▸ Exercise instructions
List every percentage written with a % sign in the cryptocurrency adoption text below, in order of appearance, along with what each one measures.

▸ Text provided
• • • • • • •
With nearly 1 trillion dollars received in cryptos, Europe ranks second in the Global Cryptocurrency Adoption Index. The continent represents almost 21% of global transactions.

France received one-tenth of these cryptocurrencies, amounting to 101 billion dollars. Only the Germans and the English received more. France is ranked 22nd in the global index.

This relatively disappointing position for the seventh richest country in the world is because the ranking takes into account not only volumes. Many other parameters gauge adoption by the greatest number. For example, at equal volume, a country performing more transactions (of smaller amounts) will rank higher.

As in previous years, North America leads the way with an on-chain value estimated at 1.3 trillion dollars received between July 2023 and June 2024 (including about 340 billion BTC). That accounts for 22.5% of the world total. The United States ranks fourth in the standings.

The dominance of North America in the cryptocurrency market is largely fueled by institutional activity due to the launch of Bitcoin ETFs by giants like BlackRock or Fidelity. The share of transaction volume originating from transfers over 1 million dollars is much higher there than in the rest of the world.

Back on the old continent, transactions below 1 million dollars were mostly executed in stablecoins (52%). They are followed by altcoins (18%), and bitcoin and ethereum with 15% each.

The decline in BTC transactions in 2024 likely means that bitcoiners don’t want to part with it. The return of bitcoin to the historical high explains this.

Bitcoin and Stablecoins in Strong Growth in the East

Eastern Europe has become a global heavyweight with 500 billion dollars. In other words, the whole of Europe (including Russia, Poland, Ukraine, etc.) received the equivalent of 1.5 trillion dollars in cryptocurrencies, which is more than North America.
• • • • • • •
▸ Records supplied
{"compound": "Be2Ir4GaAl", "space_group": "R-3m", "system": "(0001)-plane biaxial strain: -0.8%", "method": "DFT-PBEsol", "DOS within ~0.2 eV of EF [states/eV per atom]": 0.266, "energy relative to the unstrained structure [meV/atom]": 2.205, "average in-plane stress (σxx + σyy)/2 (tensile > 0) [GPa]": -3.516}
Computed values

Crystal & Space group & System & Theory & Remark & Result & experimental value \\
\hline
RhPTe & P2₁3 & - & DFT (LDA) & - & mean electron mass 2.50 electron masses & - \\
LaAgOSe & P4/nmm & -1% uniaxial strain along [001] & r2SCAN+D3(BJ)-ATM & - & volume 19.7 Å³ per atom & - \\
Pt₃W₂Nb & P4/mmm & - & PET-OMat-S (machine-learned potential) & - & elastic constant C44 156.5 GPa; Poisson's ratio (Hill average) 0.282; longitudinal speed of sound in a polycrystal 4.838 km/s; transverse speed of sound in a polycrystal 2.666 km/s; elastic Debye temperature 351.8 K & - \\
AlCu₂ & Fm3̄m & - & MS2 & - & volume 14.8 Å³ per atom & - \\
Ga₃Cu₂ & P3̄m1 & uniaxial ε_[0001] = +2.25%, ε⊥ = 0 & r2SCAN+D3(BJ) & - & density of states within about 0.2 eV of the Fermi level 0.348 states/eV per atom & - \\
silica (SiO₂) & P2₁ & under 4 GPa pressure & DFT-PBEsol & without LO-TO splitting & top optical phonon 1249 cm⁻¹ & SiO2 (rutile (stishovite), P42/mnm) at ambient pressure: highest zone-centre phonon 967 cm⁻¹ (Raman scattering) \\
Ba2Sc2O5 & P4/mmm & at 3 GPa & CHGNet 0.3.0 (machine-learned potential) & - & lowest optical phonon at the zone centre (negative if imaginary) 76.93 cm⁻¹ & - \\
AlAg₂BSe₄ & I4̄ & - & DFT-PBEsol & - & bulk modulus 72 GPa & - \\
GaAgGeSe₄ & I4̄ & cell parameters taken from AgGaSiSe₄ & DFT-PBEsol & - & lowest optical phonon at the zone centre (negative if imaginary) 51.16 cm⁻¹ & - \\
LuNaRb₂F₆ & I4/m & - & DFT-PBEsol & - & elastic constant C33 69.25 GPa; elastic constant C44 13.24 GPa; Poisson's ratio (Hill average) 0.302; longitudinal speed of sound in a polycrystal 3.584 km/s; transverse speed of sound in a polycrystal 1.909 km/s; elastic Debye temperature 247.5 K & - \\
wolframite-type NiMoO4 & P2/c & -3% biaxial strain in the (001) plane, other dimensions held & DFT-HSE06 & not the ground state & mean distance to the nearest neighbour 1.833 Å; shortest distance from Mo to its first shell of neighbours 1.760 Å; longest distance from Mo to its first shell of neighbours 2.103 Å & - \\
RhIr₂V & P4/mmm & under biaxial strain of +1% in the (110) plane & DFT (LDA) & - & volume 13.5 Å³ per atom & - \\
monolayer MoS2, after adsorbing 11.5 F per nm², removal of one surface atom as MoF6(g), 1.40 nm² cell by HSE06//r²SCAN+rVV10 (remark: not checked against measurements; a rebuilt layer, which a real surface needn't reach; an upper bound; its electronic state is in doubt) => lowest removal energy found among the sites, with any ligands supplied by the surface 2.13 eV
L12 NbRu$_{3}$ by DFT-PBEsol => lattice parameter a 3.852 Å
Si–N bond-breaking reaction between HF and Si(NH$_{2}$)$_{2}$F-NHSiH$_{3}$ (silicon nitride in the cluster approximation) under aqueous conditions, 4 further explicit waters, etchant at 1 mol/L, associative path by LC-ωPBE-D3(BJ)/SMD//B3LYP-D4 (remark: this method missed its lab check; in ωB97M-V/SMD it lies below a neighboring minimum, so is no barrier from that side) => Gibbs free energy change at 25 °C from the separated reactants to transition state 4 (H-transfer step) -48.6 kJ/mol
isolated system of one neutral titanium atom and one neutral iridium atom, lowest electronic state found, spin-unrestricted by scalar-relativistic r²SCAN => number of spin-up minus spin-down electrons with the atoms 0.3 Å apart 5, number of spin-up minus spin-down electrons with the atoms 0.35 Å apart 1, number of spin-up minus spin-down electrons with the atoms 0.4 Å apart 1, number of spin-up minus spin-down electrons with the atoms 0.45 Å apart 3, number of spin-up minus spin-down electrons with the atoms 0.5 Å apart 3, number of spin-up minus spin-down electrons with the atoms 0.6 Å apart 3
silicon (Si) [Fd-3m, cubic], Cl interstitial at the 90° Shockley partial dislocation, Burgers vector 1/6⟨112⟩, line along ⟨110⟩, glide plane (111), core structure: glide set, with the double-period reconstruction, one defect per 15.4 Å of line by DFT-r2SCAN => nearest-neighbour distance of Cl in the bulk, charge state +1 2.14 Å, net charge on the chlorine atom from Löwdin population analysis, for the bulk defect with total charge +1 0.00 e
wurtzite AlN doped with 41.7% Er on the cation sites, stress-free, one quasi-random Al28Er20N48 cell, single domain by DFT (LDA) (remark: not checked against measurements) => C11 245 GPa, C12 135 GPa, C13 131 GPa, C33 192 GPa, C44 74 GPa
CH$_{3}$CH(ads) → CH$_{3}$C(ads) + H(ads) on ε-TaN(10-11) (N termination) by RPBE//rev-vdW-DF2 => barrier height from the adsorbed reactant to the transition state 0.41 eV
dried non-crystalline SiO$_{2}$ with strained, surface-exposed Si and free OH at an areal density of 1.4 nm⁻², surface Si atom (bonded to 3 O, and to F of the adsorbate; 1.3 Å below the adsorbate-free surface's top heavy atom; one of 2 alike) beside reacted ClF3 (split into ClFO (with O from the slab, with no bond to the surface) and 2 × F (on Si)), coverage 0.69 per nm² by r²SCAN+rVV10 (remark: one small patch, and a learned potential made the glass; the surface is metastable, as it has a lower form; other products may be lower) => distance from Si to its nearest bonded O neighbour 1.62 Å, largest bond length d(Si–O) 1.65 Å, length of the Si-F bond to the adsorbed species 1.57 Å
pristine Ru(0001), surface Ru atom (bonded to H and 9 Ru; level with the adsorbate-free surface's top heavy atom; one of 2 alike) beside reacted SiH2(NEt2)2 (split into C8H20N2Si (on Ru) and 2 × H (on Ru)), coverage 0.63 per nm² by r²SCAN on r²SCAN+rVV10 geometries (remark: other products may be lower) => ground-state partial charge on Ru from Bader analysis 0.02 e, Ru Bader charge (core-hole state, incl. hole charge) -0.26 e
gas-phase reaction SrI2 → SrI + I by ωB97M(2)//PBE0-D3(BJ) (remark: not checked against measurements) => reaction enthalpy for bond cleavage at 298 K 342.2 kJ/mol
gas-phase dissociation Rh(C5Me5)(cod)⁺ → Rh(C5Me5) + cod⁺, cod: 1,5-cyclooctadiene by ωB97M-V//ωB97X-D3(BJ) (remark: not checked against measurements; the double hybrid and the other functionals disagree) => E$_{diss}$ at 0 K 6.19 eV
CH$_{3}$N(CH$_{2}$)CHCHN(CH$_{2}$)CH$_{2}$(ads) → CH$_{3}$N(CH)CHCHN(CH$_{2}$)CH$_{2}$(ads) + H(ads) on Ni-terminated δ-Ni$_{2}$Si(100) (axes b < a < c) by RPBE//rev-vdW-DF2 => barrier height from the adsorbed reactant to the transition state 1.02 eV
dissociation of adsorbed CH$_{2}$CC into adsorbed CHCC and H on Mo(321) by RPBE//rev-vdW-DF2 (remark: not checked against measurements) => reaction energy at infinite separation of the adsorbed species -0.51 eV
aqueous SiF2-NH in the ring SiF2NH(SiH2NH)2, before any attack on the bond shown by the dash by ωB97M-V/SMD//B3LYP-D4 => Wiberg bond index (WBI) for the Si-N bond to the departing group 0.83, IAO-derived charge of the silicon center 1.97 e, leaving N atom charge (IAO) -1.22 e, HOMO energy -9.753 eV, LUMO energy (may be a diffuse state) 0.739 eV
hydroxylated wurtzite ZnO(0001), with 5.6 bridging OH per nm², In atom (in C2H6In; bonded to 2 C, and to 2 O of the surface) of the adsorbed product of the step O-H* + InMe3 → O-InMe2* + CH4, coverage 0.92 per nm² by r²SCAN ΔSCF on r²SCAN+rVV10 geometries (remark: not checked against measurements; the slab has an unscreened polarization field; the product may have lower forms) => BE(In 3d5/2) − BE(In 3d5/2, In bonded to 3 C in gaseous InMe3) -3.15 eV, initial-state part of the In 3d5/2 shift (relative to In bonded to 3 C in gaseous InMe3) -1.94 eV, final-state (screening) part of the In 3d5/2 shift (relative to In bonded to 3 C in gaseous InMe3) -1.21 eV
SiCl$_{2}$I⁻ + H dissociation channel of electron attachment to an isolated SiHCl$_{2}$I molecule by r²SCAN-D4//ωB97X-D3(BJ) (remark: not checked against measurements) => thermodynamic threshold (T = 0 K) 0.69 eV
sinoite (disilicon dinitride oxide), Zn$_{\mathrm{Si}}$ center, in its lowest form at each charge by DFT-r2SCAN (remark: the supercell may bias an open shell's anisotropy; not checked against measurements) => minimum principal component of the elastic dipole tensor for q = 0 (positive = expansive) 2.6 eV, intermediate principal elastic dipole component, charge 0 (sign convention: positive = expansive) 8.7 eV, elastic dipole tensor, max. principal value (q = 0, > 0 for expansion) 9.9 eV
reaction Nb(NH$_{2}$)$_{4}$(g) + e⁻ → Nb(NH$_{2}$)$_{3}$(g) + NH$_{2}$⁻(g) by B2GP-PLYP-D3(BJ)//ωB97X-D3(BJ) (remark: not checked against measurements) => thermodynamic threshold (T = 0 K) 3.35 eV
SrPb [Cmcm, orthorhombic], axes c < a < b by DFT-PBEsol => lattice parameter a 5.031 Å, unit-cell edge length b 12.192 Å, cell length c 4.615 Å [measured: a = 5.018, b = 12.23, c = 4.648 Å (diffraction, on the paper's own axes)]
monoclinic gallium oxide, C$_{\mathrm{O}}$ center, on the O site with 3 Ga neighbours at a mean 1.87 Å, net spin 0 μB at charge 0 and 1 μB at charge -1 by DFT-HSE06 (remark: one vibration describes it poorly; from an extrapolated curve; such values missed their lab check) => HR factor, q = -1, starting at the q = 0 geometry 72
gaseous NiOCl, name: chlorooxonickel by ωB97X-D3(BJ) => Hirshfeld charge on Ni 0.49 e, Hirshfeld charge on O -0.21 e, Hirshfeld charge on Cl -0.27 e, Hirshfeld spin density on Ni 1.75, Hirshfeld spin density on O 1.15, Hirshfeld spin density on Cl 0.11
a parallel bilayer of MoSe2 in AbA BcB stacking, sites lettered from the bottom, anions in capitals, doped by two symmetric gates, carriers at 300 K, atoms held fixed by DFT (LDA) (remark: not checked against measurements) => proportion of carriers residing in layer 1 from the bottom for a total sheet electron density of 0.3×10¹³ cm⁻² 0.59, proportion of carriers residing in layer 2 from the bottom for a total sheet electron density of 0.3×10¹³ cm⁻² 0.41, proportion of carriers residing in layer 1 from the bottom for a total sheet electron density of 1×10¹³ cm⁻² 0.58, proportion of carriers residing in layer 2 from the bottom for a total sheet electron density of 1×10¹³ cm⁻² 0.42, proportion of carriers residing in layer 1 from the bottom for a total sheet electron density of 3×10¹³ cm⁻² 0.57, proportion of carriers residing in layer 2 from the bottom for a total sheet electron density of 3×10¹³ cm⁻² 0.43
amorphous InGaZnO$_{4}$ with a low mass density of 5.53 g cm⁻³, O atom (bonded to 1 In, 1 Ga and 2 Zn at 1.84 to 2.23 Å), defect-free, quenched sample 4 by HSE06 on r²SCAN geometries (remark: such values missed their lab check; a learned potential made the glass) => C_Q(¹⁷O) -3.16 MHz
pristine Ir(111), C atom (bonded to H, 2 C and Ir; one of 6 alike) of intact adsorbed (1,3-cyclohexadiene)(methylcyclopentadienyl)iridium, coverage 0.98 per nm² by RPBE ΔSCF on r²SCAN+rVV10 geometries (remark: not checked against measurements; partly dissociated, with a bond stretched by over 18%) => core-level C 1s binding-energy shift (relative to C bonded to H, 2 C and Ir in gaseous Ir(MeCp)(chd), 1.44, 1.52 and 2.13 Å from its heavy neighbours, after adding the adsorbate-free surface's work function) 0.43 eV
• • • • • • •
▸ Expected answer
- 21% (almost): Europe's share of global transactions
- 22.5%: North America's share of the world total
- 52%: stablecoins' share of transactions below 1 million dollars on the old continent
- 18%: altcoins' share of those transactions
- 15%: the share of bitcoin and of ethereum, each, in those transactions